Depending on how much cash you need (and how much you have), you may find that using personal funds is the best option. Over 50% of small business start-ups are financed with personal funds. If your business doesn't require producing a product, or hiring employees, or renting an office, then you probably can get along fine without much in the way of financing. But, remember our list of operating expenses from the last session. Your business is going to need some form of sales or marketing, which means advertising, which means spending money. This means you go into your savings account, take out a second mortgage or home equity loan, get a personal loan, or dig up that jar buried in the back yard.

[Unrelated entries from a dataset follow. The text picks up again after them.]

Relaxed point defects in TiVGaC (Pnma)

Each is one defect in a periodic cell, named by the atoms that it adds and removes. Nearby atoms may have rearranged, and its site needn't be the most stable one. Unless it was free, the lattice is the bulk crystal's, which may come from another functional.

One C vacancy (C23Ga24Ti24V24, net moment 0.9 μB), relaxed in r2SCAN:
95
Lattice="0 8.9195 -5.1583 0 -17.8391 0 -13.1367 0 0" pbc="T T T"
Ti -12.045 2.23 -4.833
Ga -3.312 -9.655 -4.73
Ti -11.982 -6.69 -4.711
V -7.687 -6.69 -4.743
Ga -3.288 -6.69 -4.702
Ti -11.978 -3.714 -4.729
V -7.686 -3.717 -4.741
Ga -3.312 -3.725 -4.73
Ga -3.327 -0.758 -4.739
Ti -11.991 -0.731 -4.735
V -7.681 -0.744 -4.739
V -7.677 2.23 -4.742
Ga -3.328 2.23 -4.733
Ti -11.991 5.191 -4.735
V -7.681 5.204 -4.739
Ga -3.327 5.218 -4.739
Ti -11.978 8.174 -4.729
V -7.686 8.177 -4.741
C -6.595 -8.177 -3.913
C -6.595 -5.202 -3.913
C -6.592 -2.231 -3.911
C -6.591 0.743 -3.91
C -6.591 3.717 -3.91
C -6.592 6.691 -3.911
C -0.02 -11.151 -3.827
C -0.014 -8.178 -3.816
C -0.014 -5.201 -3.816
C -0.02 -2.228 -3.827
C -0.037 0.748 -3.841
C -0.037 3.712 -3.841
Ga -9.914 2.23 -3.07
Ga -9.89 -12.637 -2.998
V -1.118 -12.638 -2.998
Ga -9.888 -9.661 -3
Ti -5.412 -9.66 -3.013
V -1.096 -9.66 -2.984
Ga -9.887 -6.69 -2.964
Ti -5.42 -6.69 -3.016
Ga -9.888 -3.719 -3
Ti -5.412 -3.719 -3.013
V -1.096 -3.719 -2.984
Ga -9.89 -0.742 -2.998
Ti -5.415 -0.744 -3.01
V -1.118 -0.742 -2.998
Ti -5.418 2.23 -3.005
V -1.118 2.23 -3.017
Ti -5.415 5.204 -3.01
V -0.972 -6.69 -2.799
V -12.027 -11.159 -2.165
Ga -3.248 -11.148 -2.157
V -11.995 -8.218 -2.172
Ga -3.242 -8.158 -2.174
V -11.995 -5.161 -2.172
Ga -3.242 -5.222 -2.174
V -12.027 -2.221 -2.165
Ga -3.248 -2.231 -2.157
Ga -3.249 0.746 -2.164
V -12.034 0.752 -2.186
V -12.034 3.708 -2.186
Ga -3.249 3.714 -2.164
Ti -7.726 -11.15 -2.145
Ti -7.725 -8.179 -2.144
Ti -7.725 -5.2 -2.144
Ti -7.726 -2.23 -2.145
Ti -7.732 0.745 -2.149
Ti -7.732 3.714 -2.149
C -13.114 -12.649 -1.334
C -13.11 -9.67 -1.33
C -13.11 -3.709 -1.33
C -13.114 -0.731 -1.334
C -13.114 2.23 -1.333
C -6.552 -15.609 -1.245
C -6.549 -12.64 -1.247
C -6.544 -9.665 -1.246
C -6.544 -6.69 -1.247
C -6.544 -3.715 -1.246
C -6.549 -0.739 -1.247
Ga -9.823 -17.086 -0.416
V -5.454 -17.094 -0.415
Ti -1.146 -17.088 -0.416
Ga -9.823 -14.132 -0.416
V -5.454 -14.125 -0.415
Ti -1.146 -14.131 -0.416
V -5.454 -11.155 -0.417
Ti -1.152 -11.156 -0.432
Ga -9.821 -11.14 -0.419
Ga -9.82 -8.168 -0.429
V -5.451 -8.177 -0.415
Ti -1.202 -8.221 -0.417
Ga -9.82 -5.212 -0.429
V -5.451 -5.202 -0.415
Ti -1.202 -5.158 -0.417
Ga -9.821 -2.24 -0.419
V -5.454 -2.225 -0.417
Ti -1.152 -2.224 -0.432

A home equity loan is a low-risk, relatively simple way to secure funding for your business. The bank doesn't really care what you are using the money for, and you'll be financing your business yourself. Often, having a larger financial investment in the business personally will have more weight when you're trying to get a business loan.

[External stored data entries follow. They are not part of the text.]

Relaxed structures: Ti2PtAl3

Shear strain was applied to Ti2PtAl3 between [100] and [010]. The strain is the decrease of the right angle between them, in hundredths of a radian. Indices refer to the conventional cell of the ordered crystal (Cmmm). Only the atoms relaxed in the strained cells.

Ti2PtAl3 (Cmmm), relaxed in PBEsol (GPAW):
{"group": "Cmmm", "cell": {"a": 3.783, "b": 12.03, "c": 4.007}, "sites": [["Al", "2a", 0, 0, 0], ["Al", "4j", 0, 0.1622, 0.5], ["Pt", "2c", 0, 0.5, 0.5], ["Ti", "4i", 0, 0.3339, 0]]}

Ti2PtAl3 (Cmmm), +1.5% shear strain between [100] and [010], relaxed in r2SCAN (VASP):
{"group": "P2/m", "cell": {"a": 3.811, "b": 4.009, "c": 6.292, "beta": 106.77}, "sites": [["Al", "1a", 0, 0, 0], ["Al", "2n", 0.1616, 0.5, 0.3235], ["Pt", "1e", 0.5, 0.5, 0], ["Ti", "2m", 0.3349, 0, 0.6685]]}

Ti2PtAl3 (Cmmm), +1.5% shear strain between [100] and [010], relaxed in PBEsol (GPAW):
{"group": "P2/m", "cell": {"a": 3.783, "b": 4.007, "c": 6.278, "beta": 106.67}, "sites": [["Al", "1a", 0, 0, 0], ["Al", "2n", 0.162, 0.5, 0.3244], ["Pt", "1e", 0.5, 0.5, 0], ["Ti", "2m", 0.3345, 0, 0.6677]]}

Ti2PtAl3 (Cmmm), +3% shear strain between [100] and [010], relaxed in r2SCAN (VASP):
{"group": "P2/m", "cell": {"a": 3.811, "b": 4.009, "c": 6.266, "beta": 105.98}, "sites": [["Al", "1a", 0, 0, 0], ["Al", "2n", 0.1614, 0.5, 0.3235], ["Pt", "1e", 0.5, 0.5, 0], ["Ti", "2m", 0.3355, 0, 0.6685]]}

Ti2PtAl3 (Cmmm), +3% shear strain between [100] and [010], relaxed in PBEsol (GPAW):
{"group": "P2/m", "cell": {"a": 3.784, "b": 4.007, "c": 6.252, "beta": 105.89}, "sites": [["Al", "1a", 0, 0, 0], ["Al", "2n", 0.1619, 0.5, 0.3245], ["Pt", "1e", 0.5, 0.5, 0], ["Ti", "2m", 0.3351, 0, 0.6676]]}

Ti2PtAl3 (Cmmm), +4.5% shear strain between [100] and [010], relaxed in r2SCAN (VASP):
{"group": "P2/m", "cell": {"a": 3.812, "b": 4.009, "c": 6.239, "beta": 105.19}, "sites": [["Al", "1a", 0, 0, 0], ["Al", "2n", 0.1612, 0.5, 0.3236], ["Pt", "1e", 0.5, 0.5, 0], ["Ti", "2m", 0.336, 0, 0.6684]]}

Ti2PtAl3 (Cmmm), +4.5% shear strain between [100] and [010], relaxed in PBEsol (GPAW):
{"group": "P2/m", "cell": {"a": 3.784, "b": 4.007, "c": 6.225, "beta": 105.1}, "sites": [["Al", "1a", 0, 0, 0], ["Al", "2n", 0.1617, 0.5, 0.3245], ["Pt", "1e", 0.5, 0.5, 0], ["Ti", "2m", 0.3357, 0, 0.6675]]}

A personal loan is also a possibility, but make sure you let the bank know that you plan on using the money for your business.
Or, use the Spike Lee method and start taking advantage of some of those pre-approved credit cards you get in the mail every day! Hey, it can work -- just make sure you check out the interest rates, annual fees, and late fee charges.
If yours is a simple business, you could also bootstrap it. This means that, with a very small investment, you get the business going and then use the profits from each sale to grow the business. This approach works well in the service industry, where start-up expenses are sometimes low and you don't need employees initially.